Just as I was thinking that my meetings with strangers have dwindled to an unsatisfactory degree, something that surprised even my blasé self happened this Saturday. It started with me going to my favourite bakery very, very early in the morning. It was around 8:15 when I left home and 8:45 when I got there, and quite an experience to walk through the empty streets of Soho at that time of the day. I had to go this early, you see, because they had only a week before come up with a new sweet that was an instant hit.
It’s called a Cronut, and it’s a weird breed between a croissant and a doughnut, which is apparently pretty hard to make – deepfrying all those layers of pastry is a bummer, or so say the experts. Now all the reviews were raving about it, and since I love all their stuff I was literally drooling to get one, but the first two times I got there last week (around 1 pm and 12 respectively) they were sold out. I was helpfully told that these things need to be prepared 3 days in advance, and so the bakery has only a limited number, which usually sells out within the first hour of their opening. And that there’s always a line when they do open (at 8 am) and that some people just get the whole tray. This mythology predictably just contributed to its allure and made me want it more.
So then, here I was, on that fateful Saturday morning, and miraculously, here it was, too…Well. As I was queuing for my cronut, I must confess to my shame I did listen carefully to what the three customers ahead of me were ordering, praying fervently they wouldn’t be one of those “tray people” … when I got to the counter, and I ordered a cronut, mentioning it was the third time I came and the first time they had it, the guy smirked and uttered the dreaded words: “we’re sold out!” But no, it was just a joke (one in very bad taste!). Anyway, just to be on the safe side and get my fill of this little wonder, I ordered two. I ate one…

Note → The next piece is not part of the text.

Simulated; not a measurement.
{"material": "Pm-3m TmTl(111) on P6₃/mmc Ti₃AlC₂(0001)", "family": "joints between two conductors", "design": {"substrate": "Ti3AlC2", "film": "TmTl", "fit": 1}, "method": "One abrupt interface between two stoichiometric slabs in vacuum, at 0 K, with the film strained to the substrate. Indices are on the axes of each space group's standard setting. Each crystal was relaxed beforehand in r²SCAN+rVV10 in VASP. The learned potential PET-MAD ranked its faces and endings, and with D3 chose the arrangement, and but for magnetic metals and some other magnets set the film's thinning and inner displacements and each slab's far face, which DFT holds as they are. r²SCAN+rVV10 in our DFT code (PAW, 480 eV, dipole correction) relaxed up to 6 Å on each side of the interface, and the same atoms of each slab alone, for up to three pairs of endings. The values are those of the pair with the highest work of separation less the cost of its two cuts, which is the potential's less what the bare slabs gain in DFT.", "check_against_measurements": {"summary": "The works were compared with published values for 30 pairs. The 6 pairs of solid elements, whose values rest on estimated surface energies, were 0.27 J/m² off (root mean square), but the 24 of a metal on a carbide, nitride or boride, mostly measured as liquid drops and then raised by 28% (the median by which the solid metals' calculated surface energies exceed their liquids' measured surface tensions), were 1.3 J/m² too high on average, and their differences hardly beat predicting none (1.15 against 1.26 J/m²). The work functions of 41 faces, nearly all of elements, were 0.31 eV off, and 0.11 eV too low on average. Works between other compounds, and the distance, are unchecked. About a fifth of the library was added after this comparison: most of its magnets, ordered alloys and semimetals, every crystal of over 24 atoms, and those with Pr, Nd or a noble gas.", "properties": {"work of separation": {"bar": "missed, with an error in a change of 1.18 J/m², against a bar of 0.45 and 1.44 for predicting no change", "least_change_taken_as_resolved": "1.45 J/m²"}, "contact potential": {"bar": "missed, with an error in a change of 0.41 eV, against a bar of 0.30 and 0.82 for predicting no change", "least_change_taken_as_resolved": "0.45 eV"}}}, "known_limit": "Where our DFT code holds a lanthanide's 4f shell in the core, it uses pslibrary's PAW files with an added f projector. That projector was set by agreement with VASP, so a repeat in VASP isn't wholly independent.", "warnings": ["The 4f electrons of Tm are held in the core, as for a trivalent atom, by pslibrary's PAW files with an added f projector that was set by agreement with VASP.", "Nothing tests how far the two crystals would react in time, or whether this interface could be grown. Other faces, endings or oxygen contents can give very different values."], "substrate": {"formula": "Ti3AlC2", "space_group": "P6_3/mmc", "lattice_lengths_A": [3.067, 3.067, 18.604], "face": "(0001)", "cells_in_the_ending": 1, "outer_planes_before_relaxing": "Ti, C at 1.1 Å, Ti at 2.4 Å", "on_the_relaxed_bare_face": "each element's outermost atom lies at a depth of 0.0 Å for Ti, 1.0 Å for C and 7.0 Å for Al", "bare_work_function_eV": 4.81}, "film": {"formula": "TmTl", "space_group": "Pm-3m", "lattice_lengths_A": [3.707, 3.707, 3.707], "face": "(111)", "cells_in_the_ending": 1, "outer_planes_before_relaxing": "Tl, Tm at 1.1 Å, Tl at 2.1 Å", "on_the_relaxed_bare_face": "each element's outermost atom lies at a depth of 0.0 Å for Tl and 1.1 Å for Tm", "note": "The lattice lengths are the unstrained crystal's, and the bare levels the strained film's.", "bare_work_function_eV": 4.19}, "fit": "1 cell of TmTl(111) on 3 of Ti₃AlC₂(0001), with [1-10] along [1-100], in 24.4 Å² and 48 atoms; the film is strained by +1.3% and +1.3% in the plane and −0.7% along its normal", "values": {"work_of_separation_J_per_m2": 2.84, "shortest_distance_across_A": 2.91, "contact_potential_eV": -0.62}, "standard_errors": {}, "definitions": {"work_of_separation_J_per_m2": "The energy to part the interface into two relaxed slabs, with the film still strained.", "shortest_distance_across_A": "The shortest distance between an atom of the substrate and one of the film.", "contact_potential_eV": "The film's work function less the substrate's, on the bare faces that join."}, "search": ["the learned potential PET-MAD, with D3's dispersion, relaxed 32 placings of 4 pairs of endings, and has a work of separation of 2.93 J/m² for this one", "Ti₃AlC₂ ends, before relaxing and in one cell of its face, in Ti, C at 1.1 Å, Ti at 2.4 Å", "TmTl ends, before relaxing and in one cell of its face, in Tl, Tm at 1.1 Å, Tl at 2.1 Å", "the potential has no spin, and was given Y in place of Tm"], "other_endings": ["in the same DFT with TmTl ending in Tm, Tl at 1.1 Å, Tm at 2.1 Å, which ranks 0.27 J/m² behind: contact potential −1.71 eV and work of separation 2.58 J/m², with a bare work function of 3.10 eV for TmTl and Tl–Ti nearest across (its joined cell's furthest atom, of Tl, moved 0.64 Å)", "in the same DFT with Ti₃AlC₂ ending in Al, Ti at 2.3 Å and TmTl ending in Tm, Tl at 1.1 Å, Tm at 2.1 Å, which ranks 0.44 J/m² behind: contact potential −1.28 eV and work of separation 2.42 J/m², with a bare work function of 4.38 eV for Ti₃AlC₂, a bare work function of 3.10 eV for TmTl and Tl–Al nearest across (its joined cell's furthest atom, of Al, moved 0.87 Å)"], "bonding": "shortest distance across 2.91 Å (Tl–Ti, the film's atom first); contacts within 1.17 times their covalent radii and 0.7 Å of both atoms' shortest: Tl–Ti 12.3 per nm² at 2.91–2.93 Å, Tm–Ti 12.3 per nm² at 3.47–3.48 Å", "structure": {"cell_A": [[0.0, 5.312, 0.0], [-4.6, -2.656, 0.0], [0.0, 0.0, 43.2]], "symbols": "Al Ti C Ti C Ti Al Ti C Ti C Ti Al Ti C Ti C Ti Al Ti C Ti C Ti Al Ti C Ti C Ti Al Ti C Ti C Ti Tm Tl Tm Tl Tm Tl Tm Tl Tm Tl Tm Tl", "substrate_atoms": 36, "positions_from_the_learned_potential_A": [[-3.06, -0.0, 6.58], [-3.07, 1.77, 8.82], [-1.53, 0.88, 9.91], [-3.07, -0.0, 11.19], [-3.07, 1.77, 12.48], [-1.53, 0.89, 13.56], [-3.07, 0.0, 15.84], [-1.53, 0.89, 18.12], [-3.07, 1.77, 19.18], [-3.07, 0.0, 20.47], [-1.54, 0.88, 21.76], [-3.1, 1.78, 22.83], [-4.6, 2.65, 6.58], [-0.0, 1.77, 8.82], [-3.07, 3.54, 9.91], [-0.0, -0.0, 11.19], [0.0, 1.77, 12.48], [-3.07, -1.77, 13.56], [0.0, 0.0, 15.84], [-3.07, -1.77, 18.12], [-0.0, 1.77, 19.18], [-4.6, -2.65, 20.47], [-3.07, -1.76, 21.76], [-4.59, -0.91, 22.82], [-1.53, 2.65, 6.58], [-1.53, 4.43, 8.82], [-0.0, 3.54, 9.91], [-1.54, 2.66, 11.19], [-1.53, 4.43, 12.48], [0.0, 3.54, 13.56], [-1.53, 2.66, 15.84], [0.0, 3.54, 18.12], [-1.53, 4.43, 19.18], [-1.53, 2.66, 20.48], [-4.59, 0.88, 21.77], [-1.52, -0.86, 22.82], [-1.57, 2.65, 36.62], [-0.03, -0.0, 36.13], [-3.1, -0.0, 34.75], [-1.57, 2.65, 33.54], [-0.03, -0.0, 32.58], [-3.1, -0.0, 31.41], [-1.56, 2.65, 30.35], [-0.02, -0.0, 29.2], [-3.09, -0.01, 28.22], [-1.55, 2.65, 26.92], [-0.02, 5.3, 25.8], [-3.08, -0.02, 25.14]], "relaxed_positions_A": [[-3.06, -0.0, 6.58], [-3.07, 1.77, 8.82], [-1.53, 0.88, 9.91], [-3.07, -0.0, 11.19], [-3.07, 1.77, 12.48], [-1.53, 0.89, 13.56], [-3.07, 0.0, 15.84], [-1.53, 0.89, 18.12], [-3.07, 1.77, 19.19], [-3.07, 0.0, 20.48], [-1.54, 0.88, 21.78], [-3.1, 1.78, 22.83], [-4.6, 2.65, 6.58], [-0.0, 1.77, 8.82], [-3.07, 3.54, 9.91], [-0.0, -0.0, 11.19], [0.0, 1.77, 12.48], [-3.07, -1.77, 13.56], [0.0, 0.0, 15.84], [-3.07, -1.77, 18.12], [-0.0, 1.77, 19.19], [-4.6, -2.65, 20.47], [-3.07, -1.76, 21.78], [-4.6, -0.91, 22.82], [-1.53, 2.65, 6.58], [-1.53, 4.43, 8.82], [-0.0, 3.54, 9.91], [-1.54, 2.66, 11.19], [-1.53, 4.43, 12.48], [0.0, 3.54, 13.56], [-1.53, 2.66, 15.84], [0.0, 3.54, 18.12], [-1.54, 4.43, 19.19], [-1.54, 2.66, 20.48], [-4.6, 0.88, 21.78], [-1.52, -0.86, 22.82], [-1.56, 2.64, 36.48], [-0.02, -0.02, 35.99], [-3.09, -0.02, 34.62], [-1.56, 2.64, 33.41], [-0.03, -0.02, 32.44], [-3.09, -0.02, 31.28], [-1.55, 2.64, 30.21], [-0.02, -0.01, 29.14], [-3.09, -0.01, 28.17], [-1.56, 2.64, 26.94], [-0.02, 5.3, 25.83], [-3.08, -0.01, 25.15]], "largest_force_eV_per_A": 0.02}, "run_times": ["structure search with the learned potential PET-MAD and D3 (48 atoms): 73 s on 16 vCPUs (AMD EPYC).", "r²SCAN+rVV10 relaxation of a slab in our DFT code, 7 runs (12 to 48 atoms): 33 to 152 s each on 16 vCPUs (Intel Xeon).", "r²SCAN+rVV10 single point of a slab in our DFT code, 7 runs (12 to 48 atoms): 19 to 281 s each on 16 vCPUs (Intel Xeon)."]}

but – shock! horror! – didn’t actually enjoy it so much. It’s ok, but filled with a lot of cream – which if you remember from my other post is not my thing. I actually had to force myself to eat it, and would not buy it again. Give me a DKA anytime. So anythow, now I was thinking what to do with the extra one I had, which was in a paper bag. I didn’t fancy carrying it around with me – to the NYC ballet box office, and then up to The Cloisters. The bag didn’t even have handles! So then I figured I might offer it to a homeless person, who might enjoy it and would probably not pay over $5 dollars for an over-hyped type of pastry.
Little did I know that fate had something else in store for me. Briefly after getting on the subway to go uptown, I noticed an interesting ad and got up to take a photo. As I was doing so, this girl sitting underneath it piped up to tell me she liked my dress. I smiled, thanked her, and retreated back to my seat and my book. A few minutes later, still concentrating on my reading, I had the niggling feeling that someone was trying to capture my attention. I looked up, and lo and behold! it was indeed the selfsame girl, who had been saying “hey, how are you” to me a few times now. I looked to my left, and then to my right… yep, no one around. Interesting that she would not be deterred by my book – or by anything else!

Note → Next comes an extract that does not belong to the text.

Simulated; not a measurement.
{"formula": "Sc2HfCo3", "space_group": "P4/mmm", "property": "relaxed structure and formation energy", "method": {"name": "r²SCAN", "program": "dft", "known_error": "On magnetic metals in our tests, it missed measured formation enthalpies by 0.08 eV per atom and volumes by 2% on average. Its competing phases and elements may have used any of our builds. Put on one zero, their energies agreed within 0.13 meV per atom in nine of ten, but about one magnetic run in fifty ended in another state."}, "notes": ["A learned potential took the relaxation's first steps, and DFT finished it. No distortion of lower symmetry was looked for, except any that an order of spins or orbitals brings, so the crystal may be unstable against one.", "The values with spin–orbit coupling rest on a further run, with no atom moved and the spins started along c. All the others leave it out.", "The hull is built from a list of measured and predicted phases of these elements, in the same method. Most of those were relaxed by a learned potential and then loosely by DFT, which in a few left the potential's cell as it was.", "In our tests the cohesive energies of 22 transition metals missed by 0.4 eV per atom on average, and a compound carries its elements' errors in proportion.", "The states at the Fermi level are averaged over about 0.1 eV.", "A label such as Co1 counts that element's sites, in the structure's order.", "The formation energy is relative to hcp Sc (ferromagnetic in r²SCAN, unlike the real metal; the moments lower that metal by about 40 meV per Sc atom), hcp Hf and ferromagnetic fcc Co (lower in r²SCAN than its usual form).", "Our list of phases has no other structure of this formula, so none was compared.", "r²SCAN puts the magnetic metals Cr, Fe and Co too low in energy beside many of their compounds, so one that has been made can seem unstable, most of all where that element is among its competing phases. In our tests, the formation energies of CoSb, Co₂P, Zr₂Co, HfCo₂, FeGe, FeSi and Cr₃Si lay about 0.1 to 0.2 eV per atom above measured ones, but those of Pt's alloys with Cr or Fe (CrPt₃, FePt, FePt₃ and Fe₃Pt) lay about as far below.", "r²SCAN can give a metal moments that are too large, or that the real one lacks, and can choose the wrong order."], "structure": {"cell": {"a": 3.148, "c": 9.464}, "sites": [["Sc", "2g", 0, 0, 0.3355], ["Hf", "1a", 0, 0, 0], ["Co", "1d", 0.5, 0.5, 0.5], ["Co", "2h", 0.5, 0.5, 0.1599]], "relaxed_in": "r²SCAN", "before_relaxation": {"source": "a calculated one from the Open Quantum Materials Database", "space_group": "P4/mmm", "cell": {"a": 3.132, "c": 9.392}, "sites": [["Sc", "2g", 0, 0, 0.3358], ["Hf", "1a", 0, 0, 0], ["Co", "1d", 0.5, 0.5, 0.5], ["Co", "2h", 0.5, 0.5, 0.1597]]}}, "values": {"formation_energy_eV_per_atom": -0.359, "energy_above_hull_meV_per_atom": 0, "cohesive_energy_eV_per_atom": 5.12, "band_gap_eV": 0.0, "states_at_fermi_level_per_eV_per_atom": 0.35, "unenhanced_sommerfeld_coefficient_mJ_per_K2_per_mol_of_atoms": 0.83, "density_g_per_cm3": 7.88, "volume_Å3_per_atom": 15.63, "magnetic_order": "ferromagnetic", "kind_of_order_is_decided_in_this_method": true, "net_moment_μB_per_formula_unit": 1.29, "formation_energy_with_spin_orbit_eV_per_atom": -0.363, "band_gap_with_spin_orbit_eV": 0.0, "states_at_fermi_level_with_spin_orbit_per_eV_per_atom": 0.35, "dimensions_of_bonding": 3, "is_polar": false, "nearest_neighbours_Å": {"Hf–Co": 2.69, "Sc–Co": 2.72}, "neighbours": {"Sc": "8 Co (4 at 2.72 and 4 at 2.78 Å), 5 Sc (1 at 3.11 and 4 at 3.15 Å) and 1 Hf at 3.18 Å", "Hf": "8 Co at 2.69 Å, 4 Hf at 3.15 Å and 2 Sc at 3.18 Å", "Co1": "8 Sc at 2.72 Å and 6 Co (4 at 3.15 and 2 at 3.22 Å)", "Co2": "4 Hf at 2.69 Å, 4 Sc at 2.78 Å and 6 Co (1 at 3.03, 4 at 3.15 and 1 at 3.22 Å)"}, "lowest_mixture_of_other_formulas": [{"formula": "Sc3HfCo4", "space_group": "Pmmm", "share_of_atoms": 0.667, "formation_energy_eV_per_atom": -0.345, "structure_is_from": "Alexandria"}, {"formula": "ScHfCo2", "space_group": "P4/mmm", "share_of_atoms": 0.333, "formation_energy_eV_per_atom": -0.387, "structure_is_from": "Alexandria"}], "energy_above_that_mixture_meV_per_atom": 0}, "notes_on_the_results": {"notes": ["The relaxed crystal is itself among the listed phases, one from OQMD."]}, "run_times": {"relaxation_and_ground_state": ["The learned potential PET-OMat, first guess at the structure, which DFT may not use (6 atoms): 9 s on 4 vCPUs (Intel Xeon).", "r²SCAN single point, 4 runs (spin-polarised): from 13 s (6 atoms, 100 k-points) to 3.0 min (12 atoms, 243 k-points, light settings) on 4 vCPUs (AMD EPYC), summing to 6.0 min.", "r²SCAN relaxation, 7 runs (spin-polarised): from 11 s (6 atoms, 392 k-points, 6 steps) to 36 s (12 atoms, 480 k-points, 4 steps) on 16 vCPUs (AMD EPYC), summing to 2.3 min.", "r²SCAN single point, 14 runs: from 9 s (6 atoms, 486 k-points, light settings) to 35 s (12 atoms, 324 k-points, spin-polarised, light settings) on 4 vCPUs (AMD EPYC), summing to 4.2 min.", "r²SCAN single point, 7 runs (spin-polarised): from 12 s (12 atoms, 300 k-points, light settings) to 43 s (24 atoms, 192 k-points, light settings) on 16 vCPUs (AMD EPYC), summing to 2.4 min.", "r²SCAN single point with band energies (6 atoms, 968 k-points, bands at 234 k-points, spin-polarised): 12 s on 16 vCPUs (AMD EPYC).", "r²SCAN single point with density of states (6 atoms, 243 k-points, 1,944-point k-mesh for the density of states, spin-polarised): 18 s on 4 vCPUs (AMD EPYC).", "r²SCAN+SOC single point with density of states (6 atoms, 243 k-points, 1,944-point k-mesh for the density of states): 22 s on 16 vCPUs (AMD EPYC).", "Together these used 2.1 vCPU-hours."]}}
"r²SCAN+rVV10": -0.83}, {"member": "tetragonal (P4₂/nmc), (001)", "note": "It has left its phase, as it was cut. Some of its molecules are on no cation, and its levels depend on how those are turned, so they aren't compared."}, {"member": "tetragonal (P4₂/nmc), (110)", "note": "Some of its molecules are on no cation, and its levels depend on how those are turned, so they aren't compared.", "r²SCAN+rVV10": -0.21}]}, {"quantity": "the polar shift in the film's middle, as a percentage of the crystal's", "methods_and_checks": ["Single points, in VASP unless another code is named, on r²SCAN+rVV10 structures that the learned potential PET-MAD searched, at 0 K with static nuclei. One-shot HSE06 is HSE06's energy and levels on r²SCAN+rVV10's orbitals, without self-consistency. It hasn't been checked against measurements. A search with twice the effort, from another seed, found a lower form, by over 0.02 J/m², in 4 of 34 films with an ending or moved ions that keep their phase. The largest gain was 0.09 J/m², or 8% of their mean surface energy. With hydrogen on the faces, the levels depend on which of several nearly tied arrangements is lowest. In 33 of our first 94 watered films with several forms, those within 0.1 eV of each other differed by over 0.5 eV in the vacuum's step, and by up to 1.9 eV, or 30% of an ionisation energy."], "members": [{"member": "polar orthorhombic (Pca2₁), (001)", "note": "It has left its phase, as it was cut. Some of its molecules are on no cation, and its levels depend on how those are turned, so they aren't compared."}, {"member": "polar orthorhombic (Pca2₁), (010)", "note": "Some of its molecules are on no cation, and its levels depend on how those are turned, so they aren't compared.", "r²SCAN+rVV10": 110.0}, {"member": "polar orthorhombic (Pca2₁), (100)", "note": "Some of its molecules are on no cation, and its levels depend on how those are turned, so they aren't compared.", "r²SCAN+rVV10": 101.0}]}]}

The short conversation that followed was along the following lines: she asked me where I was from – I replied Europe. She wanted to know what I was doing in NYC and how long I had been here for (a bit like an immigration officer, come to think of it). If I had made many friends. If I went to many parties. If I would like to go to parties with her. If we can hang out, since I looked very cool. If I could give her my phone numnber. If we could be friends on facebook. I did answer all her questions truthfully, and we ended up talking about what she was doing in town, and shopping, and all sorts of things. I had to disappoint on the hanging out front though, since I revealed I was about to leave New York in a few days. So I declined sharing my number … but instead, I asked if she would like a cronut.
I’d like to think the second cronut has found a happy home. And that there are more people who would fearlessly approach strangers they deem cool.